I find it difficult to predict success with the setup you describe. There are too many forces working against you. If your students are all residential and/or do most of their programming in labs that you provide then success might be possible, but otherwise, not likely.
- Students resist pairing and don't really know how to do it effectively. They don't understand what benefits it has until they see it work for themselves. They are unlikely to actually do it outside your view.
- Students find it difficult to find the time in their schedule to actually work together at one screen. Remote pairing tools are available, but not great, and probably work only for those already committed and experienced.
Making the project harder isn't really going to help you and it will frustrate at least some of your students. Letting them choose their own partners will encourage nothing new as they likely do some of that already but without real pairing. Also, letting them choose pairs doesn't get the real benefit of switching pairs and thereby spreading knowledge. Things happen outside your view, as you say. They will do as they wish and tell you what they think you want to hear.
Lecturing about pairing is especially ineffective. You have to show it and you have to let them experience it. Letting them opt-out gives you and them nothing at all. The people who want to work alone probably need the experience of working with someone else at least as much as the others.
Collecting feedback is, to me, the best part of your plan. But you should do that for all projects anyway.
I would do something like the following, though it will disrupt your class for a week.
Decide how many teams you should have so that there are 4-6 members per team. You choose the team captains. If the students don't know one another, then assign teams randomly. I used a deck of (handmade) cards with team names. People pick a card. That is their team. If they do know one another then "sandlot baseball" team choosing works well. In rotation, each captain picks their next team member from the remaining students in the class. This assures that there is a mix of abilities on each team and that teammates are "sort of" friendly without overemphasizing tribes and clans. Team "captains" have no management role. You can ask them to provide you feedback on how the team is doing and what it needs for success, but their job is not to tell people what to do.
Decide that you will spend a week of class time on pairing and kickstarting the project. Use a flipped classroom style for that week so that students read at home but work during class time. Other than reading there are no assignments during that week. You can spend a short amount of time at the end of each class period asking about questions on the reading. Don't start with this, though, or you won't know when to stop.
The first hour (or so) of the week in question is a demonstration, in which you and one of your students (maybe a captain), pair on the project itself. I would also incorporate test-first programming into this demonstration. Write no code until you have a failing test. Switch roles with your "partner". Switch partners also. Distribute any code you build to the class at the end so that they have a starting point. No code is written by any individual. Ever. For any reason. Just Say No.
If you really want the students to do this, there is one more aspect of agile development that you should adopt. Rather than having the students work from an overall narrative that informally specifies the project, or a formal specification that does so explicitly, give them the project as a "project backlog" (Scrum terminology). This is a list of cards that you have written that lay out the features of the project, one feature per card. The features are incompletely specified so you will need, as the project proceeds, to answer questions about what you really want. Each week you select a subset of the backlog for development that week.

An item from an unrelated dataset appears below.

formula, symmetry, method, remark, result
hafnium silicon telluride, P4/nmm, HSE06+SOC, -, 300 K conductivity-to-relaxation-time ratio (undoped) 280 ×10¹⁸ per Ω m s; 600 K conductivity-to-relaxation-time ratio (undoped) 280 ×10¹⁸ per Ω m s; 900 K conductivity-to-relaxation-time ratio (undoped) 270 ×10¹⁸ per Ω m s
NbSe2Cl2, P-1, r2SCAN+SOC, "The undoped crystal's own electrons and holes change the coefficient by 10 μV/K or more up to 10¹⁸ per cm³ at 900 K, and the second set's often at heavier doping and lower temperature too. Those values hang on the gap, and on giving electrons and holes the same relaxation time. r2SCAN usually makes a gap too narrow. HSE06 gives these bands a gap of 1.87 eV", electrical conductivity per relaxation time σ/τ of the undoped material in its most conductive direction at 600 K 0.00027 ×10¹⁸ per Ω m s; electrical conductivity per relaxation time σ/τ of the undoped material in its most conductive direction at 900 K 0.018 ×10¹⁸ per Ω m s; undoped electrical conductivity over relaxation time along the second principal axis at 600 K 0.00016 ×10¹⁸ per Ω m s; undoped electrical conductivity over relaxation time along the second principal axis at 900 K 0.0098 ×10¹⁸ per Ω m s; undoped σ/τ along the least conducting axis at 600 K 4.8e-05 ×10¹⁸ per Ω m s; undoped σ/τ along the least conducting axis at 900 K 0.0031 ×10¹⁸ per Ω m s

The student teams work in the classroom, not at home for that entire week. Work hard on giving them feedback both on their product, but also on their process, as the week goes on. After one week you can probably turn them loose, but it would be good if you can supply them with a place in which they can continue to work as if they were in class, with the whole team (4-6) people there simultaneously. A cafeteria might work, but not a library unless it has work rooms used for small group discussion.
It is very useful if you can provide the class with an always-on communication channel in which they can always ask for and get help. This needs to be more than just email to/from you. A chatroom or a wiki works. So does an email distribution list to which everyone in the class can contribute. This makes the course 24 by 7, of course and you need to be available to give feedback. But the students should themselves feel empowered to answer questions that appear on the list. I didn't try to keep the teams from communicating with each other, even though the teams were working on the same project. Teams "copying" from one another was never an issue since information was basically free.
Note that I've used this successfully. Pairing, test-first, product backlogs, and small teams is a synergistic whole. But they need supervised practice or they won't see its benefit nor give it a fair trial. They also need a place and time to work together that won't disrupt their otherwise busy schedules.
Finally, make process feedback an important part of the project. You can ask for this to be given live or in writing. I found it useful to provide an anonymous feedback channel so that I could learn things that students wouldn't otherwise say.